Work order ->
The response should be the complete listing below, unchanged.

Given data ->
DFT results

Y<sub>2</sub>LaNC<sub>2</sub> (P-3m1, trigonal), (0001) plane strained biaxially by -1%
functional: PET-OMAD-S (machine-learned potential)
mean atomic volume: 16.3 Å3/atom

GaY (Cmcm, orthorhombic)
functional: PBEsol
remark: doubtful: it relaxed to a cell whose proportions differ from the given one's by over 8%
mean atomic volume: 23.2 Å3/atom
experimental value: volume 23.79 Å³/atom (diffraction)

Ir<sub>3</sub>Ru (P-6m2, hexagonal)
functional: SevenNet-0 (machine-learned potential)
mean atomic volume: 14.4 Å3/atom

NiIr (Pm-3m, cubic)
functional: r²SCAN
mean atomic volume: 12.3 Å3/atom

Cs5HF4 (C2/m)
functional: r²SCAN
mean atomic volume: 27.9 Å3/atom

Zn<sub>5</sub>Co (R32, rhombohedral)
functional: SevenNet-l3i5 (machine-learned potential)
mean atomic volume: 13.7 Å3/atom

Rb3Al2GaBi3H3 (R3), +1% uniaxial strain along [1-100]
functional: HSE06
mean atomic volume: 28.4 Å3/atom

Rb2CaThS4 (P2/m)
functional: PBEsol
mean atomic volume: 28.2 Å3/atom

GeSe<sub>2</sub> (C222, orthorhombic)
functional: rev-vdW-DF2
mean atomic volume: 26.2 Å3/atom

Mn2CoZn (P4mm), +1.5% biaxial strain in the (100) plane
functional: PBEsol
remark: doubtful
mean atomic volume: 11.5 Å3/atom

A15 Cr<sub>3</sub>Ge, (001) plane strained biaxially by -2%
functional: MS2
mean atomic volume: 11.3 Å3/atom

CuPt<sub>2</sub>Zr (I4/mmm, tetragonal)
functional: TM
mean atomic volume: 15.4 Å3/atom

AlNaP<sub>2</sub>S<sub>6</sub> (C2, monoclinic)
functional: r2SCAN+D3(BJ)
mean atomic volume: 20.6 Å3/atom

In<sub>3</sub>N<sub>2</sub>As (P3m1, trigonal)
functional: PBEsol
mean atomic volume: 19.0 Å3/atom

Ge<sub>2</sub>TeS<sub>2</sub> (Cc, monoclinic)
functional: PET-MAD-S 1.6 (machine-learned potential)
mean atomic volume: 35.5 Å3/atom

InBa<sub>2</sub>O<sub>3</sub>Br (P4/nmm, tetragonal)
functional: PBEsol
mean atomic volume: 19.7 Å3/atom

Sb<sub>2</sub>Te (P4/nmm, tetragonal)
functional: r2SCAN+D3(BJ)
mean atomic volume: 31.8 Å3/atom

TaNbGe (Fmmm)
functional: OFR2
mean atomic volume: 16.7 Å3/atom

LaAgIn5 (P4/mmm)
functional: TM
mean atomic volume: 24.9 Å3/atom

ZnAgSc<sub>4</sub> (P4/mmm, tetragonal)
functional: r²SCAN
mean atomic volume: 21.4 Å3/atom

AlCu<sub>2</sub>BS<sub>4</sub> (I-4, tetragonal)
functional: r²SCAN
mean atomic volume: 16.2 Å3/atom

Hf4FeNi (P4/mmm)
functional: HSE06
mean atomic volume: 17.8 Å3/atom

PtNi<sub>3</sub>N (Pm-3m, cubic)
functional: BEEF-vdW
mean atomic volume: 11.2 Å3/atom

NaSbSe<sub>2</sub> (R-3m, rhombohedral)
functional: PET-OMat-S (machine-learned potential)
mean atomic volume: 26.5 Å3/atom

Solution to the exercise ->
DFT results

Y<sub>2</sub>LaNC<sub>2</sub> (P-3m1, trigonal), (0001) plane strained biaxially by -1%
functional: PET-OMAD-S (machine-learned potential)
mean atomic volume: 16.3 Å3/atom

GaY (Cmcm, orthorhombic)
functional: PBEsol
remark: doubtful: it relaxed to a cell whose proportions differ from the given one's by over 8%
mean atomic volume: 23.2 Å3/atom
experimental value: volume 23.79 Å³/atom (diffraction)

Ir<sub>3</sub>Ru (P-6m2, hexagonal)
functional: SevenNet-0 (machine-learned potential)
mean atomic volume: 14.4 Å3/atom

NiIr (Pm-3m, cubic)
functional: r²SCAN
mean atomic volume: 12.3 Å3/atom

Cs5HF4 (C2/m)
functional: r²SCAN
mean atomic volume: 27.9 Å3/atom

Zn<sub>5</sub>Co (R32, rhombohedral)
functional: SevenNet-l3i5 (machine-learned potential)
mean atomic volume: 13.7 Å3/atom

Rb3Al2GaBi3H3 (R3), +1% uniaxial strain along [1-100]
functional: HSE06
mean atomic volume: 28.4 Å3/atom

Rb2CaThS4 (P2/m)
functional: PBEsol
mean atomic volume: 28.2 Å3/atom

GeSe<sub>2</sub> (C222, orthorhombic)
functional: rev-vdW-DF2
mean atomic volume: 26.2 Å3/atom

Mn2CoZn (P4mm), +1.5% biaxial strain in the (100) plane
functional: PBEsol
remark: doubtful
mean atomic volume: 11.5 Å3/atom

A15 Cr<sub>3</sub>Ge, (001) plane strained biaxially by -2%
functional: MS2
mean atomic volume: 11.3 Å3/atom

CuPt<sub>2</sub>Zr (I4/mmm, tetragonal)
functional: TM
mean atomic volume: 15.4 Å3/atom

AlNaP<sub>2</sub>S<sub>6</sub> (C2, monoclinic)
functional: r2SCAN+D3(BJ)
mean atomic volume: 20.6 Å3/atom

In<sub>3</sub>N<sub>2</sub>As (P3m1, trigonal)
functional: PBEsol
mean atomic volume: 19.0 Å3/atom

Ge<sub>2</sub>TeS<sub>2</sub> (Cc, monoclinic)
functional: PET-MAD-S 1.6 (machine-learned potential)
mean atomic volume: 35.5 Å3/atom

InBa<sub>2</sub>O<sub>3</sub>Br (P4/nmm, tetragonal)
functional: PBEsol
mean atomic volume: 19.7 Å3/atom

Sb<sub>2</sub>Te (P4/nmm, tetragonal)
functional: r2SCAN+D3(BJ)
mean atomic volume: 31.8 Å3/atom

TaNbGe (Fmmm)
functional: OFR2
mean atomic volume: 16.7 Å3/atom

LaAgIn5 (P4/mmm)
functional: TM
mean atomic volume: 24.9 Å3/atom

ZnAgSc<sub>4</sub> (P4/mmm, tetragonal)
functional: r²SCAN
mean atomic volume: 21.4 Å3/atom

AlCu<sub>2</sub>BS<sub>4</sub> (I-4, tetragonal)
functional: r²SCAN
mean atomic volume: 16.2 Å3/atom

Hf4FeNi (P4/mmm)
functional: HSE06
mean atomic volume: 17.8 Å3/atom

PtNi<sub>3</sub>N (Pm-3m, cubic)
functional: BEEF-vdW
mean atomic volume: 11.2 Å3/atom

NaSbSe<sub>2</sub> (R-3m, rhombohedral)
functional: PET-OMat-S (machine-learned potential)
mean atomic volume: 26.5 Å3/atom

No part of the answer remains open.